Aim of the task: Please repeat the listing below in its entirety, exactly.

Supplied data:
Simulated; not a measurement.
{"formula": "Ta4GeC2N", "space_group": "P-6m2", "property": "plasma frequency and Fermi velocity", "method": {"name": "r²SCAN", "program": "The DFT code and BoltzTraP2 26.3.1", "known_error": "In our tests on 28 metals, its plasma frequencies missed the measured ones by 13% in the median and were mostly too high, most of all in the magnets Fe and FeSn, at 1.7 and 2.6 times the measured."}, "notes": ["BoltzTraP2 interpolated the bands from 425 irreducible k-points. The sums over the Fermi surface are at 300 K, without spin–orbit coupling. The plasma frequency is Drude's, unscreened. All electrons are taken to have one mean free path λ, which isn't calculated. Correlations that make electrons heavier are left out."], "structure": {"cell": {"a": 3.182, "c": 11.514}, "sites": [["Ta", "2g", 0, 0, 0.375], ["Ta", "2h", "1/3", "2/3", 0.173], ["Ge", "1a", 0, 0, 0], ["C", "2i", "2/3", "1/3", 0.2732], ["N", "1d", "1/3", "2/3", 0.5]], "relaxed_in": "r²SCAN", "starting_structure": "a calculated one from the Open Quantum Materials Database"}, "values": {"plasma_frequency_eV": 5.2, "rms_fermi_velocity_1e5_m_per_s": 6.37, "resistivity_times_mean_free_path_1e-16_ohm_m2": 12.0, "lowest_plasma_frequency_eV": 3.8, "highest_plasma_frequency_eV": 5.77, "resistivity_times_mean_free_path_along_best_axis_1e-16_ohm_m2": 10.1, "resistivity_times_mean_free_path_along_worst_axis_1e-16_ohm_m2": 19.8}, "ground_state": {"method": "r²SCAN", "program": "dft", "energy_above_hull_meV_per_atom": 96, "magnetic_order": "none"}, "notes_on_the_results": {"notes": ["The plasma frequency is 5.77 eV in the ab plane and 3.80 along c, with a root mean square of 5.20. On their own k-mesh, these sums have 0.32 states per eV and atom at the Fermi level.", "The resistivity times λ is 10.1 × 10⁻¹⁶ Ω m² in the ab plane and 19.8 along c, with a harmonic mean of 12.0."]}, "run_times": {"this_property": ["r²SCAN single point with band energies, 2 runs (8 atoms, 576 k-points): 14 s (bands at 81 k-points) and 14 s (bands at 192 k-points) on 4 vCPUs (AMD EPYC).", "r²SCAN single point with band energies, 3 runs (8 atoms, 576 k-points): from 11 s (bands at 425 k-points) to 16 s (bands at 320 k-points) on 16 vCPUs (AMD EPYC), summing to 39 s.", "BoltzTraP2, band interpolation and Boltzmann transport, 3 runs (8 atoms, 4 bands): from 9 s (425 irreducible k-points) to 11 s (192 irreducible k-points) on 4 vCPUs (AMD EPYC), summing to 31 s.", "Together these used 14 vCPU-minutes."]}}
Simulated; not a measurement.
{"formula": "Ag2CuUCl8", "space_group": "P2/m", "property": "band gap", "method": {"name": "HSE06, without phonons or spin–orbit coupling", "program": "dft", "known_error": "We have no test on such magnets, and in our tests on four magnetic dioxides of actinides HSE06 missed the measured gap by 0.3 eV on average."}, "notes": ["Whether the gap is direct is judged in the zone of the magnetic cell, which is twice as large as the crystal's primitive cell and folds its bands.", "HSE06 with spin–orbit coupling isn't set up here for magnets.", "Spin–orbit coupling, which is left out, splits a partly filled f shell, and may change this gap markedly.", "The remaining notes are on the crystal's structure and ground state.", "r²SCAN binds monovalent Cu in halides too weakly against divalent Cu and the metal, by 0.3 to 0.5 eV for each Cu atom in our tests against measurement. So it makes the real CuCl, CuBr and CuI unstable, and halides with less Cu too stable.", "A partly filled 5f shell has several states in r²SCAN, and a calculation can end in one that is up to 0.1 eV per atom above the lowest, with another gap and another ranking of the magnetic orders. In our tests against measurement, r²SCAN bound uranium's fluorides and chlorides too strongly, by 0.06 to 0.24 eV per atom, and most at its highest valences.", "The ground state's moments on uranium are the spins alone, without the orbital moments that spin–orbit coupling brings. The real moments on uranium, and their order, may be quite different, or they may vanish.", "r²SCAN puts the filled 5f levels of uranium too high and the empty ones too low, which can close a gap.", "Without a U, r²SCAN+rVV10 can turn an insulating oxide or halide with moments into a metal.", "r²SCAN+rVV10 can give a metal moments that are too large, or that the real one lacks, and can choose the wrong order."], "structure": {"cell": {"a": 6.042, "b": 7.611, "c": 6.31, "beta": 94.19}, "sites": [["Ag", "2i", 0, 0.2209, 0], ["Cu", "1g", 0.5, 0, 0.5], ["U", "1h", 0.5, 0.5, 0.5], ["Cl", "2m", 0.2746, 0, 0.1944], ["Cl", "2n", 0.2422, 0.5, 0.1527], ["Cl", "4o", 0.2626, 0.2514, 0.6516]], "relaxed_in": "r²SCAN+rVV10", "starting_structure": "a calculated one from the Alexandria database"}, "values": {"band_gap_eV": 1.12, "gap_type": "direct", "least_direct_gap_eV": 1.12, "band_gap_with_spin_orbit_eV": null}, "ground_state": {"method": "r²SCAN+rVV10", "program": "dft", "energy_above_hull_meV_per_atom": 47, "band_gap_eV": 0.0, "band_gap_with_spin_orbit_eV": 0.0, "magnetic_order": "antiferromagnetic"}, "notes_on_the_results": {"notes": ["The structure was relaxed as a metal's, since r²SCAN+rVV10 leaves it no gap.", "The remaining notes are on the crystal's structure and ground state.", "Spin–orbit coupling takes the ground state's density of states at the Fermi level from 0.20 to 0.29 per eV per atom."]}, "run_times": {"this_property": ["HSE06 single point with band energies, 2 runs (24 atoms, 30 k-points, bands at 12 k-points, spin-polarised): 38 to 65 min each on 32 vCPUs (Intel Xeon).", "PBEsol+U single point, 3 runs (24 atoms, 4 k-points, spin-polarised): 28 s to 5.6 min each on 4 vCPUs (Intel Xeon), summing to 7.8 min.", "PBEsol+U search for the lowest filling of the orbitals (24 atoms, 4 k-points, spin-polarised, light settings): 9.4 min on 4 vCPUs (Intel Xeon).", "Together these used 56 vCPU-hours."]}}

Answer to this problem:
Simulated; not a measurement.
{"formula": "Ta4GeC2N", "space_group": "P-6m2", "property": "plasma frequency and Fermi velocity", "method": {"name": "r²SCAN", "program": "The DFT code and BoltzTraP2 26.3.1", "known_error": "In our tests on 28 metals, its plasma frequencies missed the measured ones by 13% in the median and were mostly too high, most of all in the magnets Fe and FeSn, at 1.7 and 2.6 times the measured."}, "notes": ["BoltzTraP2 interpolated the bands from 425 irreducible k-points. The sums over the Fermi surface are at 300 K, without spin–orbit coupling. The plasma frequency is Drude's, unscreened. All electrons are taken to have one mean free path λ, which isn't calculated. Correlations that make electrons heavier are left out."], "structure": {"cell": {"a": 3.182, "c": 11.514}, "sites": [["Ta", "2g", 0, 0, 0.375], ["Ta", "2h", "1/3", "2/3", 0.173], ["Ge", "1a", 0, 0, 0], ["C", "2i", "2/3", "1/3", 0.2732], ["N", "1d", "1/3", "2/3", 0.5]], "relaxed_in": "r²SCAN", "starting_structure": "a calculated one from the Open Quantum Materials Database"}, "values": {"plasma_frequency_eV": 5.2, "rms_fermi_velocity_1e5_m_per_s": 6.37, "resistivity_times_mean_free_path_1e-16_ohm_m2": 12.0, "lowest_plasma_frequency_eV": 3.8, "highest_plasma_frequency_eV": 5.77, "resistivity_times_mean_free_path_along_best_axis_1e-16_ohm_m2": 10.1, "resistivity_times_mean_free_path_along_worst_axis_1e-16_ohm_m2": 19.8}, "ground_state": {"method": "r²SCAN", "program": "dft", "energy_above_hull_meV_per_atom": 96, "magnetic_order": "none"}, "notes_on_the_results": {"notes": ["The plasma frequency is 5.77 eV in the ab plane and 3.80 along c, with a root mean square of 5.20. On their own k-mesh, these sums have 0.32 states per eV and atom at the Fermi level.", "The resistivity times λ is 10.1 × 10⁻¹⁶ Ω m² in the ab plane and 19.8 along c, with a harmonic mean of 12.0."]}, "run_times": {"this_property": ["r²SCAN single point with band energies, 2 runs (8 atoms, 576 k-points): 14 s (bands at 81 k-points) and 14 s (bands at 192 k-points) on 4 vCPUs (AMD EPYC).", "r²SCAN single point with band energies, 3 runs (8 atoms, 576 k-points): from 11 s (bands at 425 k-points) to 16 s (bands at 320 k-points) on 16 vCPUs (AMD EPYC), summing to 39 s.", "BoltzTraP2, band interpolation and Boltzmann transport, 3 runs (8 atoms, 4 bands): from 9 s (425 irreducible k-points) to 11 s (192 irreducible k-points) on 4 vCPUs (AMD EPYC), summing to 31 s.", "Together these used 14 vCPU-minutes."]}}
Simulated; not a measurement.
{"formula": "Ag2CuUCl8", "space_group": "P2/m", "property": "band gap", "method": {"name": "HSE06, without phonons or spin–orbit coupling", "program": "dft", "known_error": "We have no test on such magnets, and in our tests on four magnetic dioxides of actinides HSE06 missed the measured gap by 0.3 eV on average."}, "notes": ["Whether the gap is direct is judged in the zone of the magnetic cell, which is twice as large as the crystal's primitive cell and folds its bands.", "HSE06 with spin–orbit coupling isn't set up here for magnets.", "Spin–orbit coupling, which is left out, splits a partly filled f shell, and may change this gap markedly.", "The remaining notes are on the crystal's structure and ground state.", "r²SCAN binds monovalent Cu in halides too weakly against divalent Cu and the metal, by 0.3 to 0.5 eV for each Cu atom in our tests against measurement. So it makes the real CuCl, CuBr and CuI unstable, and halides with less Cu too stable.", "A partly filled 5f shell has several states in r²SCAN, and a calculation can end in one that is up to 0.1 eV per atom above the lowest, with another gap and another ranking of the magnetic orders. In our tests against measurement, r²SCAN bound uranium's fluorides and chlorides too strongly, by 0.06 to 0.24 eV per atom, and most at its highest valences.", "The ground state's moments on uranium are the spins alone, without the orbital moments that spin–orbit coupling brings. The real moments on uranium, and their order, may be quite different, or they may vanish.", "r²SCAN puts the filled 5f levels of uranium too high and the empty ones too low, which can close a gap.", "Without a U, r²SCAN+rVV10 can turn an insulating oxide or halide with moments into a metal.", "r²SCAN+rVV10 can give a metal moments that are too large, or that the real one lacks, and can choose the wrong order."], "structure": {"cell": {"a": 6.042, "b": 7.611, "c": 6.31, "beta": 94.19}, "sites": [["Ag", "2i", 0, 0.2209, 0], ["Cu", "1g", 0.5, 0, 0.5], ["U", "1h", 0.5, 0.5, 0.5], ["Cl", "2m", 0.2746, 0, 0.1944], ["Cl", "2n", 0.2422, 0.5, 0.1527], ["Cl", "4o", 0.2626, 0.2514, 0.6516]], "relaxed_in": "r²SCAN+rVV10", "starting_structure": "a calculated one from the Alexandria database"}, "values": {"band_gap_eV": 1.12, "gap_type": "direct", "least_direct_gap_eV": 1.12, "band_gap_with_spin_orbit_eV": null}, "ground_state": {"method": "r²SCAN+rVV10", "program": "dft", "energy_above_hull_meV_per_atom": 47, "band_gap_eV": 0.0, "band_gap_with_spin_orbit_eV": 0.0, "magnetic_order": "antiferromagnetic"}, "notes_on_the_results": {"notes": ["The structure was relaxed as a metal's, since r²SCAN+rVV10 leaves it no gap.", "The remaining notes are on the crystal's structure and ground state.", "Spin–orbit coupling takes the ground state's density of states at the Fermi level from 0.20 to 0.29 per eV per atom."]}, "run_times": {"this_property": ["HSE06 single point with band energies, 2 runs (24 atoms, 30 k-points, bands at 12 k-points, spin-polarised): 38 to 65 min each on 32 vCPUs (Intel Xeon).", "PBEsol+U single point, 3 runs (24 atoms, 4 k-points, spin-polarised): 28 s to 5.6 min each on 4 vCPUs (Intel Xeon), summing to 7.8 min.", "PBEsol+U search for the lowest filling of the orbitals (24 atoms, 4 k-points, spin-polarised, light settings): 9.4 min on 4 vCPUs (Intel Xeon).", "Together these used 56 vCPU-hours."]}}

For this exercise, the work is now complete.